EXERCISE PASSAGE:

# Posterior predictive check in within regression model with considerable missingness

Greetings–

I am checking the difference in scores on tests within one group. There is considerable missingness, so I’ve been using a model to accommodate missing data (below). I want to do a posterior predictive check, using simulated data in the generated quantities section but I’m not sure which standard deviation parameter to use within that random number generator requires a real number (my transformed sd (coef_sds) is a vector). I’ve used the sd of the present values (Y_sd), but this can’t be right, since I should be checking the observed data against the simulated sds. Any suggestions on how to simulate data in generated quantities given my model?

Many thanks!

model to accommodate missingness

functions{
//a function to turn the long data to wide coefficients
matrix get_coefs(matrix X, vector Y, int [,] Z) {
matrix[size(Z),cols(X)] coefs ;
for(i in 1:size(Z)){
coefs[i] = transpose(
inverse(
transpose( X[Z[i,1]:Z[i,2]] )
* X[Z[i,1]:Z[i,2]]
)
* transpose( X[Z[i,1]:Z[i,2]] )

PROBLEMS TO SOLVE:
- A) Decide whether each of these statements agrees with the forum post on the posterior predictive check, answering yes or no and quoting the words that settle it.
(i) The poster is comparing test scores between two groups.
(ii) The poster's transformed sd is a vector.
(iii) The poster believes that using the sd of the present values is correct.
- B) Using the forum post on the posterior predictive check, give a short reply to each question.
(i) In which section does the poster want to use simulated data?
(ii) What name is given in parentheses for the sd of the present values?
(iii) According to the comment in the code, what does the function turn the long data into?

INFORMATION SUPPLIED:

Computed values

CaZn2P2 (P-3m1) (temperature: 300) was studied in Boltzmann equation in PET-MAD, on a structure that the potential relaxed and DFT didn't, where its average lattice thermal conductivity at 300 K from the Boltzmann transport equation with a machine-learned potential equals 6.58 W m-1 K-1, its maximum directional lattice thermal conductivity κ$_{lat}$ at T = 300 K (BTE with MLIP force constants) equals 7.23 W m-1 K-1, its lowest principal lattice thermal conductivity (LTC) at 300 K from a phonon BTE calculation with a machine learning potential (MLP) equals 5.28 W m-1 K-1, its lattice thermal conductivity anisotropy ratio κ$_{max}$/κ$_{min}$ at 300 K (BTE, machine-learned potential) equals 1.37, its average lattice thermal conductivity without isotope scattering at 300 K from the Boltzmann transport equation with a machine-learned interatomic potential equals 6.85 W m-1 K-1 and its mean relative phonon linewidth at 300 K (BTE, machine-learning potential) equals 2.20 %. In experiments on CaZn2P2 (P-3m1), the thermal conductivity is 3.3 W/(m K) (295 K, experimental lattice thermal conductivity).
Within DFT (r2SCAN), BaSr$_2$Ta$_2$Si$_2$N$_8$ (Pca2$_1$) (temperature: 300) is found to have a 4ph scattering rate Γ$_{4ph}$ normalised by the total rate for heat-carrying modes at 300 K (BTE with r2SCAN force constants) of 22.9 % and a phonon MFP at 50% of cumulative κ$_L$ at 300 K from the Boltzmann transport equation with r2SCAN of 3.3 nm.
BaMg2Zn4 (I4/mmm) was studied in r²SCAN, for the best-conducting or the mean polarisation, where its ħω_p of the lowest plasmon (most conductive polarisation or polarisation average) equals 11.31 eV.
Ge2As2S7 (Pc) was studied in hybrid DFT (HSE06), where its theoretical smallest valence-to-conduction band separation at the same k-point equals 3.05 eV.
ZnAl$_4$ (R$\bar{3}$m) was studied in DFT (r2SCAN), where its compression modulus equals 92 GPa.
Sr$_3$Ga$_2$Ge$_4$ (P31m) was studied in DFT (r2SCAN), where its G equals 38 GPa and its Young's modulus of elasticity equals 92 GPa.
CsIn$_2$SbAs (Pmmn) was studied in DFT-PBEsol, where its compression modulus equals 21 GPa.
Within r²SCAN+U, ZnPt$_3$O$_7$ (Pmn2$_1$) is found to have a magnetic moment of 0.00 μ_B/atom.
Cu$_2$FeO$_2$(BO$_3$) (P2$_1$/c) was studied in r²SCAN+U, where its magnetic moment equals 0.00 μ_B/atom.
TlNbI$_2$Br$_4$ (P1) was studied in r²SCAN+rVV10, where its G equals 4.1 GPa and its Young's modulus of elasticity equals 11.1 GPa.
Within DFT (r2SCAN), CuSe (F-43m) is found to have an rms electron velocity at the Fermi level of 5.68 10⁵ m/s, an a-axis plasma energy ħω_p of 5.82 eV, an intraband plasma frequency for b-axis polarisation of 5.82 eV and a c-axis plasma energy ħω_p of 5.82 eV.
Within DFT (r2SCAN), LiBa2Mg2Ga5N8 (P2/m) is found to have a formation energy from the elements of -0.72 eV/atom.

ANSWERS PER TASK:
- A)
(i) No: "within one group".
(ii) Yes: "my transformed sd (coef_sds) is a vector".
(iii) No: "this can’t be right".

- B)
(i) The generated quantities section.
(ii) Y_sd.
(iii) Wide coefficients.